One of the main organizations coordinating this movement work is the Community Coalition Self-Defense Coalition (CSDC), which is led by UdB and composed of more than seventy organizations that embrace self-defense strategies to protect working-class communities. The appropriation of self-defense language is deliberate since it’s clear that our communities and organizations are under attack. For example, most recently, organizations like CHIRLA, UdB, and the Party for Socialism and Liberation have been accused by Senator Josh Hawley, chair of the Senate Judiciary Subcommittee on Crime and Counterterrorism, with specious charges of bankrolling “civil unrest.”6Josh Hawley, “GOP Senator Accuses LA Immigrant Rights Group of Aiding ‘Unlawful’ Acts During Ongoing ICE Protests,” LAist, June 11, 2025.

 

Local businesses signal their resistance to recent immigration raids, Pasadena, June 21, 2025. More than 1,600 people have been detained since the federal program to arrest undocumented immigrants in LA began in early June.
Rian Dundon

In response to ICE’s campaign of terror, the CSDC has helped to mobilize, train, and deploy thousands of volunteers across LA County and beyond. For example, the CSDC prepares teams of volunteers in the early hours of the morning to intercept ICE and DHS agents as they stage for an arrest. Fierce activists follow and harass ICE flunkies as they try to make arrests, warning communities about ICE patrols and reminding people of their rights. It is not an exaggeration to say that these tactics have saved thousands of people from deportation and have also lowered the morale of ICE agents.7Kelly Rissman, “Inside the ICE Offices Where Morale Is ‘Miserable’ and the Pressure Is High,” Independent, July 11, 2025.

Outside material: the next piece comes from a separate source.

Simulation summary

| formula | symmetry | functional | formation energy [eV per atom] |
|---|---|---|---|
| Ca2PtO4 | No. 55 | PBEsol | -2.08 |
| K2SBr3Cl3 | No. 42 | PET-MAD-S 1.6+D3(BJ) (machine-learned potential) | -1.20 |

Education organizations like the Association of Raza Educators (ARE) have also mobilized across the city to protect students. ARE was started in San Diego by members of UdB in 1994 at the height of the struggle against the racist Proposition 187 which aimed to establish a state-run citizen screening system and to prohibit undocumented people from accessing public education and other services in California. Since its inception, ARE has mobilized its members and allies through critical pedagogy and democratic education. As a result, they have been leaders in developing Ethnic Studies curriculum and establishing it in high school education across California.

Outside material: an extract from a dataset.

{"formula": "Rb₂MgSnO₄", "sg": "P2/m, monoclinic", "xc": "r2SCAN", "cell volume per atom [Å3/atom]": 14.4}
{"formula": "Ruddlesden-Popper Sr2TiO4", "sg": "I4/mmm", "xc": "r2SCAN", "separation ΔE between the top valence band and the next lower band at the hole band edge [eV]": 0.22, "smallest splitting between the lowest and next conduction bands near the conduction band minimum [eV]": 0.76, "minimum splitting between the top two valence bands near the VBM [eV]": 0.13}
{"formula": "PdZnBi", "sg": "F4̄3m, cubic", "xc": "PBEsol", "formation energy [eV per atom]": -0.22}
{"formula": "MgPd6BBi", "sg": "P42/mmc", "xc": "a learned potential, at 300 K with vibrations, on a structure that the potential relaxed and DFT didn't", "volume at 300 K from a machine-learned potential including vibrational effects [Å3/atom]": 15.21}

Over the summer, ARE members have been training teachers in K–12 schools and community members to defend students and communities. For example, they conduct training to recruit volunteers for “ICE-watch” activities in schools and for community patrols in the barrios with the rapid response network. Predictably, as the fall 2025 semester began, ICE agents detained a student with disabilities outside Arleta High School, after “mistaking” him for someone else.

In response to pressure from educators, the district superintendent has asked for schools to become “no enforcement zones.” This demand will likely be ignored by ICE, and students, teachers, parents, and district workers will have to organize with ARE to restrict attacks on students.

Not all volunteers are on the front lines confronting ICE thugs. Many are connected to the movement through social media and online chats that monitor almost every incursion of ICE on organized communities. These volunteers organize visible presence through Self Defense Corners or Adopt a Day Laborer Corner initiatives to support day laborers and make their presence of the RRN known in our communities.

Another creative strategy has been the No Sleep for ICE campaign which targets hotels that host ICE and federal agents with protests in the early mornings and evenings. These types of actions have extended protests into the night and, in most cases, federal agents have had to check out of hotels after hours of noisy protests. While this surge of grassroots activism has been able to resist this campaign of terror and defend migrant communities, the overwhelming force that has been unleashed marks a turning point in immigration policy and American society.

ICE Raids are the Cutting Edge of Ethnic Cleansing

White supremacists like Stephen Miller and publications such as American Renaissance are explicitly obsessed with demographic shifts, and they interpret the growing nonwhite population as an existential threat. Emails obtained and released by the Southern Poverty Law Center in 2019 reveal Miller’s repeated citations of white nationalist literature, including Camp of the Saints and articles from VDare, along with laments over the abolition of the 1924 Johnson–Reed Act and praise for early twentieth century race-based immigration policies as a model to emulate.8“Stephen Miller,” Southern Poverty Law Center, n.d., tinyurl.com/3wuudd79.

Miller consistently conflates immigration with the so-called “replacement” of white Americans by nonwhite groups, echoing the central premise of Great Replacement ideology9.Jason Wilson, “Leaked Emails Reveal Trump Aide Stephen Miller’s White Nationalist Views,” Guardian, November 14, 2019. These emails also revealed Miller’s collaboration with neo-Nazi Richard Spencer, as well as with Steve Bannon, who has regularly depicted Latino immigration as an “invasion.”10“Stephen Miller.”/mfn]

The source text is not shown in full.